Hurt by the shift to digital-music downloads and by a soft economy, Sony Corp. of America will close a high-volume CD-manufacturing plant in South Jersey that has operated for 50 years, first producing vinyl music albums for Columbia Records.

About 300 workers at the Sony DADC plant in Pitman will lose their jobs when it ceases manufacturing operations in late March, company spokeswoman Lisa Gephardt said Tuesday. A year ago, Sony stopped manufacturing DVDs at the plant, eliminating about 160 jobs.

Sony is consolidating the production of music CDs and video DVDs in a plant in Terre Haute, Ind. The Pitman plant presses CDs for multiple artists.

"In light of the current economic environment and challenges facing the physical-media industry, Sony DADC is taking additional steps to reduce cost from our supply chain network in order to remain competitive," the company said in a statement.

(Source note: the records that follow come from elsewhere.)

Q: What does r2SCAN meta-GGA give for the AlIrO₁₂W₂Y₂(103) surface (P2₁) (on: cation)?
A: The adsorption energy of H2O on a metal or metalloid ion is -1.72 eV, the adsorption energy of NH3 on a metal or metalloid ion is -2.20 eV and the adsorption energy of H2O on a metal or metalloid ion less that of NH3 is 0.48 eV.

Q: What does r2SCAN+U give for the CrO₆TaTi(11-2) surface (Pc) (remark: with the H2O split)?
A: The adsorption energy of H2O on a metal or metalloid ion is -2.08 eV and the adsorption energy of H2O on a metal or metalloid ion less that of NH3 is -0.27 eV.

Task: estimate the r2SCAN+U result for the (100) surface of manganese dioxide (MnO₂) (I4/m) (on: cation).
Answer: adsorption energy of H2O on a metal or metalloid ion -1.88 eV, adsorption energy of NH3 on a metal or metalloid ion -1.75 eV and adsorption energy of H2O on a metal or metalloid ion less that of NH3 -0.13 eV

Task: estimate the r2SCAN+U result for the Cr₅O₁₂(100) surface (Ia-3d).
Answer: adsorption energy of H2O on a metal or metalloid ion -1.39 eV, adsorption energy of NH3 on a metal or metalloid ion -1.70 eV and adsorption energy of H2O on a metal or metalloid ion less that of NH3 0.32 eV

Q: What does r2SCAN+U give for the Mn₁₁O₂₁Ta₄(0001) surface (P-3c1)?
A: The adsorption energy of H2O on a metal or metalloid ion is -0.84 eV, the adsorption energy of NH3 on a metal or metalloid ion is -0.87 eV and the adsorption energy of H2O on a metal or metalloid ion less that of NH3 is 0.03 eV.

Q: What does r2SCAN meta-GGA give for the (110) surface of titanium dioxide(H) (on: cation)?
A: The adsorption energy of H2O on a metal or metalloid ion is -0.86 eV, the adsorption energy of NH3 on a metal or metalloid ion is -1.06 eV and the adsorption energy of H2O on a metal or metalloid ion less that of NH3 is 0.21 eV.

Q: What does r2SCAN meta-GGA give for the (01-12) surface of MoTeO6 (R-3) (on: cation)?
A: The adsorption energy of H2O on a metal or metalloid ion is -1.03 eV, the adsorption energy of NH3 on a metal or metalloid ion is -1.53 eV and the adsorption energy of H2O on a metal or metalloid ion less that of NH3 is 0.50 eV.

Q: What does r2SCAN meta-GGA give for the (010) surface of Sr2CeOsO6 (P21/c) (on: cation) (remark: with the H2O split)?
A: The adsorption energy of H2O on a metal or metalloid ion is -1.80 eV and the adsorption energy of CO on a metal or metalloid ion less that of H2O is -1.15 eV.

Task: estimate the r2SCAN meta-GGA result for the CaO₅SiTc(100) surface (C2/c) (on: cation) (remark: with the H2O split).
Answer: adsorption energy of H2O on a metal or metalloid ion -1.69 eV and adsorption energy of H2O on a metal or metalloid ion less that of NH3 -0.05 eV

Q: What does r2SCAN+U give for the Cd₂CoO₆Te(001) surface (P2₁/c) (on: cation)?
A: The adsorption energy of H2O on a metal or metalloid ion is -1.13 eV, the adsorption energy of NH3 on a metal or metalloid ion is -1.21 eV and the adsorption energy of H2O on a metal or metalloid ion less that of NH3 is 0.08 eV.

Q: What does r2SCAN meta-GGA give for the B₆CoDy₅O₁₈(10-14) surface (P-3) (on: cation)?
A: The adsorption energy of H2O on a metal or metalloid ion is -1.36 eV, the adsorption energy of NH3 on a metal or metalloid ion is -1.79 eV and the adsorption energy of H2O on a metal or metalloid ion less that of NH3 is 0.43 eV.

About 50 workers in finance, procurement, and information technology will keep their jobs in South Jersey, with Sony renting office space for them, Gephardt said.

Columbia Records opened the Pitman plant in May 1961, according to Billboard Music Week. Sony acquired the operation in 1987 when it bought Columbia Records from CBS Corp. According to the British Broadcasting Corp., the CD was jointly developed by Sony and Royal Philips Electronics and entered the consumer market in the early 1980s.

Sony has moved to cut capacity in other older technologies now being replaced by digitized information. In 2010, it cloased a Dothan, Ala., plant that manufactured data storage magnetic tapes and other products that had operated for more than 30 years.